Model selection with loo and bridge sampling

Hi, sorry for not getting to you earlier, this is relevant question.

A very rough rule of thumb is that a elpd_diff larger than 2 * se_diff is bigger than most of the noise we have in evaluting elpd (which could mean that it is large or that there is little noise). Agree that this looks like not very big differences, but I find it more useful to use the model weights (as you did).

The fact that you get different results with loo and with bridgesampling is not surprising, both answer quite different questions (my current best thoughts on this are at Hypothesis testing, model selection, model comparison - some thoughts ). In particular, Bayes factors do weird stuff when none of your models is a good fit for the data, while loo is mostly robust to this.

The loo results you see are indeed indicative of no of the models working much better than others in leave-one-out cross validation (as reflected by the model weights). Averaging over the models makes sense if your goal is out of sample prediction.

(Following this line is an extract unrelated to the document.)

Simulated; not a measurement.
{"formula": "Rb3In2Sb3", "space_group": "Cmcm", "property": "relaxed structure and formation energy", "method": {"name": "r²SCAN+rVV10", "program": "dft", "known_error": "On compounds with a large volume per atom in our tests, it missed measured formation enthalpies by 0.06 eV per atom and volumes by 1.7% on average. Its competing phases and elements may have used any of our builds. Put on one zero, their energies agreed within 0.13 meV per atom in nine of ten, but about one magnetic run in fifty ended in another state."}, "notes": ["A learned potential took the relaxation's first steps, and DFT finished it. No distortion of lower symmetry was looked for, except any that an order of spins or orbitals brings, so the crystal may be unstable against one.", "The values with spin–orbit coupling rest on a further run, with no atom moved. All the others leave it out.", "The hull is built from a list of measured and predicted phases of these elements, in the same method. Most of those were relaxed by a learned potential and then loosely by DFT, which in a few left the potential's cell as it was.", "A label such as Rb1 counts that element's sites, in the structure's order.", "The formation energy is relative to bcc Rb, fcc In and rhombohedral Sb.", "Our list of phases has no other structure of this formula, so none was compared."], "caution": "Some of these results are doubtful; see the notes after them.", "structure": {"cell": {"a": 4.801, "b": 14.681, "c": 16.613}, "sites": [["Rb", "4c", 0, 0.1466, 0.25], ["Rb", "8f", 0, 0.4418, 0.1094], ["In", "8f", 0, 0.2572, 0.595], ["Sb", "4c", 0, 0.837, 0.25], ["Sb", "8f", 0, 0.1385, 0.0462]], "relaxed_in": "r²SCAN+rVV10", "before_relaxation": {"source": "a calculated one from the Alexandria database", "space_group": "Cmcm", "cell": {"a": 4.868, "b": 15.273, "c": 16.818}, "sites": [["Rb", "4c", 0, 0.1543, 0.25], ["Rb", "8f", 0, 0.4398, 0.1111], ["In", "8f", 0, 0.2581, 0.5935], ["Sb", "4c", 0, 0.8342, 0.25], ["Sb", "8f", 0, 0.1389, 0.0459]]}}, "values": {"formation_energy_eV_per_atom": -0.5, "energy_above_hull_meV_per_atom": 23, "cohesive_energy_eV_per_atom": 2.52, "band_gap_eV": 0.23, "gap_is_direct": true, "least_direct_gap_eV": 0.23, "density_g_per_cm3": 4.83, "volume_Å3_per_atom": 36.6, "magnetic_order": "none", "formation_energy_with_spin_orbit_eV_per_atom": -0.504, "band_gap_with_spin_orbit_eV": 0.17, "least_direct_gap_with_spin_orbit_eV": 0.17, "dimensions_of_bonding": 3, "is_polar": false, "nearest_neighbours_Å": {"In–Sb": 2.92, "Rb–Sb": 3.39}, "neighbours": {"Rb1": "4 Sb (2 at 3.39 and 2 at 3.68 Å), 4 In at 3.79 Å and 4 Rb at 4.50 Å", "Rb2": "6 Sb (2 at 3.69, 2 at 3.72 and 2 at 3.90 Å), 2 In at 3.79 Å and 3 Rb (1 at 4.02 and 2 at 4.50 Å) [2 more In at 4.34 to 4.43 Å]", "In": "4 Sb (2 at 2.92 and 2 at 2.96 Å) and 4 Rb at 3.79 Å", "Sb1": "2 In at 2.92 Å (124° apart) and 6 Rb (2 at 3.68 and 4 at 3.69 Å)", "Sb2": "3 In (1 at 2.92 and 2 at 2.96 Å) and 5 Rb (1 at 3.39, 2 at 3.72 and 2 at 3.90 Å) [1 more Rb at 4.57 Å]"}, "shortest_distances_of_other_pairs_Å": {"In–In": 3.97}, "lowest_mixture_of_other_formulas": [{"formula": "RbInSb", "space_group": "C2/m", "share_of_atoms": 0.75, "formation_energy_eV_per_atom": -0.509, "structure_is_from": "OQMD"}, {"formula": "RbSb", "space_group": "P2_1/c", "share_of_atoms": 0.25, "formation_energy_eV_per_atom": -0.569, "structure_is_from": "the Materials Project"}], "energy_above_that_mixture_meV_per_atom": 23}, "notes_on_the_results": {"notes": ["With a gap as narrow as this crystal's, r²SCAN+rVV10 can put the wrong valley lowest, as it does in Ge.", "The relaxed crystal is itself among the listed phases, one from Alexandria.", "No moments survive from a start with parallel spins.", "The band gap is direct, at Γ.", "Spin–orbit coupling changes the gap by at most a third, and on average narrows the direct gaps by under a third of the least one, so the bands are taken not to be inverted by it.", "In r²SCAN+rVV10, a gap as narrow as this crystal's is often half the real one, or less."]}, "run_times": {"relaxation_and_ground_state": ["The learned potential PET-MAD, first guess at the structure, which DFT may not use (16 atoms): 14 s on 4 vCPUs (AMD EPYC).", "r²SCAN+rVV10 single point, 4 runs (16 atoms, 24 k-points): from 16 s (spin-polarised) to 32 s on 4 vCPUs, summing to 85 s.", "r²SCAN+rVV10 relaxation (16 atoms, 40 k-points, 7 steps): 46 s on 4 vCPUs (Intel Xeon 6975P-C).", "r²SCAN+rVV10 relaxation (16 atoms, 80 k-points, 2 steps): 3 s on one H100 GPU.", "r²SCAN+rVV10 single point with band energies (16 atoms, 48 k-points, bands at 50 k-points): 3 s on one H100 GPU.", "r²SCAN+rVV10 single point with band energies, 3 runs (16 atoms, 48 k-points): from 15 s (bands at 5 k-points) to 27 s (bands at 17 k-points) on 4 vCPUs, summing to 62 s.", "r²SCAN+rVV10+SOC single point with band energies (16 atoms, 24 k-points, bands at 9 k-points): 3.9 min on 4 vCPUs (AMD EPYC 7R43).", "r²SCAN+rVV10+SOC single point with band energies (16 atoms, 24 k-points, with a search for the band edges over many further k-points): 4 s on one H100 GPU.", "Together these used 29 vCPU-minutes and 10 s of an H100."]}}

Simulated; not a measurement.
{"formula": "LaY3O6", "space_group": "C2", "property": "point defect", "of": {"defect": "interstitial H"}, "method": {"name": "r²SCAN supercell at one k-point, searched from several starting structures in PBEsol, corrected for its size, and set against HSE06's band edges", "program": "VASP 6.6.1, with our DFT code for the band edges and the permittivity, and pydefect 0.10.1 for the correction", "known_error": "Hydrogen's levels were 0.07 eV from measured ones on average in eight semiconductors, though in wide gaps it came out deep where a shallow state is also seen; formation energies were 0.5 eV off for Schottky and Frenkel pairs, nearly all in halides, and a like calculation of neutral oxygen vacancies was 0.8 eV off."}, "notes": ["Charges from +1 to −1 were calculated, in a supercell of 80 atoms whose images lie 10.8 Å apart. There, at one mean-value k-point, away from Γ, VASP relaxed eleven defect structures with PBEsol, and then, with r²SCAN, the best at each charge that the defect held. A relaxation stops, often at its first step in the second functional, once it is predicted to gain under 4 meV more in the first or 8 meV in the second, and that gain is counted. One that runs out of steps may have up to 50 meV left. The size correction (after Kumagai and Oba) uses a static permittivity of 14.0 to 14.2 by axis.", "Only its likeliest places were calculated, so a lower one may have been missed. Only the nearest neighbours are listed, so longer bonds may be left out. HSE06 often makes so wide a gap too narrow, by a few tenths of an eV or, in the widest, by over 2 eV, so levels may lie further from one edge or both than is given, and one just inside the true gap may be missed. The edges' error also passes into the formation energies of charged states, and of those with a shallow or localised carrier.", "The remaining notes are on the crystal's structure and ground state.", "The gap in r²SCAN is typically 20 to 30% too narrow, by our tests."], "caution": "Some of these results are doubtful; see the notes after them.", "structure": {"cell": {"a": 15.293, "b": 10.789, "c": 10.785, "beta": 134.85}, "sites": [["La", "2a", 0, 0, 0], ["La", "2a", 0, 0.4939, 0], ["La", "4c", 0.03, 0.7764, 0.2831], ["Y", "2b", 0, 0.0609, 0.5], ["Y", "2b", 0, 0.5543, 0.5], ["Y", "4c", 0.0344, 0.2758, 0.7812], ["Y", "4c", 0.2415, 0.2789, 0.7386], ["Y", "4c", 0.2485, 0.5261, 0.9667], ["Y", "4c", 0.2487, 0.0262, 0.5339], ["Y", "4c", 0.2497, 0.2742, 0.249], ["O", "4c", 0.1056, 0.4049, 0.7045], ["O", "4c", 0.114, 0.1517, 0.0087], ["O", "4c", 0.1152, 0.1755, 0.4747], ["O", "4c", 0.1156, 0.9096, 0.5266], ["O", "4c", 0.1232, 0.3699, 0.2684], ["O", "4c", 0.1227, 0.6482, 0.2189], ["O", "4c", 0.123, 0.6698, 0.7568], ["O", "4c", 0.1317, 0.8761, 0.993], ["O", "4c", 0.1519, 0.1361, 0.7811], ["O", "4c", 0.1534, 0.6302, 0.5256], ["O", "4c", 0.1565, 0.4112, 0.0219], ["O", "4c", 0.1591, 0.9171, 0.2917]], "relaxed_in": "r²SCAN", "starting_structure": "a guess, made by putting other elements into another crystal's structure, and relaxing or resizing it with learned potentials"}, "values": {"host_band_gap_eV": 5.19, "stable_charges": [1, -1], "further_charges_may_be_stable": true, "transition_levels": [{"charges": "+1/-1", "above_valence_band_eV": 3.17, "below_conduction_band_eV": 2.02}], "formation_energy_with_fermi_level_at_valence_band_top_eV": {"+1": -1.96, "-1": 4.38}, "formation_energy_with_fermi_level_in_mid_gap_eV": 0.63, "growth_for_these_energies": {"favours_the_defect": "most", "chemical_potentials_from_elements_at_0_K_eV": {"H": -0.71}, "in_equilibrium_with": ["H₂ gas at 1000 K and 1 bar"]}}, "ground_state": {"method": "r²SCAN", "program": "our DFT code", "energy_above_hull_meV_per_atom": 22, "magnetic_order": "none"}, "notes_on_the_results": {"notes": ["Aligned by the mean electrostatic potential, HSE06's valence-band top lies 0.72 eV below r²SCAN's, and its conduction-band bottom 0.29 eV above r²SCAN's, whose gap is 4.18 eV with the supercell's settings. Unless it is said below, a deep level stays put while those edges move, so its depth changes by that edge's shift.", "The level (+1/−1) is where those two charges cross, but the charge 0 may be stable between them, since the search for a trapped electron found only one that has at most a quarter of its orbital on any one atom, and whose depth this method can't give. Such a carrier can still be a small polaron that one atom shares with its neighbours. By r²SCAN or r²SCAN+rVV10, with the self-interaction taken out, most that we examined had over two thirds of their orbital on seven atoms. The charge of −1 may not be stable at all, since the state at a charge of 0 may lie lower.", "At a charge of +1, it has 1 O at 0.99 Å. At a charge of −1, it has 2 Y at 2.30 to 2.38 Å, 2 La at 2.42 Å and 6 O at 2.59 to 2.73 Å.", "Much of the conduction-band bottom lies on La, whose 4f levels r²SCAN misplaces, so the defect's levels are less sure than usual.", "These further numbers aren't settled. A state at a charge of 0 isn't counted, since a carrier might trap itself more deeply. If it is counted, then by r²SCAN's own states, at +1, 0 and −1, the metastable (+1/0) lies 0.44 eV below the conduction-band bottom. At a charge of 0 the search for a trapped electron found one that is bound by 0.75 eV, but only 24% of it lies on its leading atom. The distortion that traps the electron costs 0.99 eV, so that its light would peak at 3.45 eV.", "H₂ is taken as no richer than at 1000 K and 1 bar, and all else is at 0 K. Steam and hydrogen's other gaseous compounds are counted only as solids at 0 K, so in a crystal that hydrogen reduces easily the true formation energy is higher. With the Fermi level less than 1.96 eV above the valence-band top, or less than 0.81 eV below the conduction-band bottom, its energy is below zero, so it would form until it had pushed the Fermi level back."]}, "run_times": {"this_property": ["Our DFT code, r²SCAN single point (40 atoms, 24 k-points): 25 s on 16 vCPUs (Intel Xeon).", "Our DFT code, HSE06 single point with band energies (40 atoms, 2×2×2 k-mesh, bands at 1 k-point): 6.3 min on 16 vCPUs (Intel Xeon).", "Our DFT code, r²SCAN single point with band energies (40 atoms, 3×3×3 k-mesh, bands at 4 k-points): 33 s on 16 vCPUs (Intel Xeon).", "Our DFT code, r²SCAN DFPT Γ-point phonons, permittivity and Born charges with their ground state (40 atoms, 24 k-points, further k-points of its own for the field's response): 4.6 min on 16 vCPUs (AMD EPYC).", "pydefect, finite-size charge corrections, 19 runs: 2 to 4 s each on 4 vCPUs, summing to 57 s.", "Its runs, timed or not, include those on the perfect crystal, and any on an element, but not those behind its hull of competing phases."]}}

I don’t think so - note that those weights do not average over parameters, they average over predictions - I would expect many parameters are not even shared by the individual models, so I don’t think you could even meaningfully define what would be the expected behaviour. What you can do is to make predictions from the “ensemble” model and interpret those (e.g. how big change does the model predict for reassigning all the subjects to one of the treatments group).

Hope that clarifies more than confuses.

Best of luck with your modelling.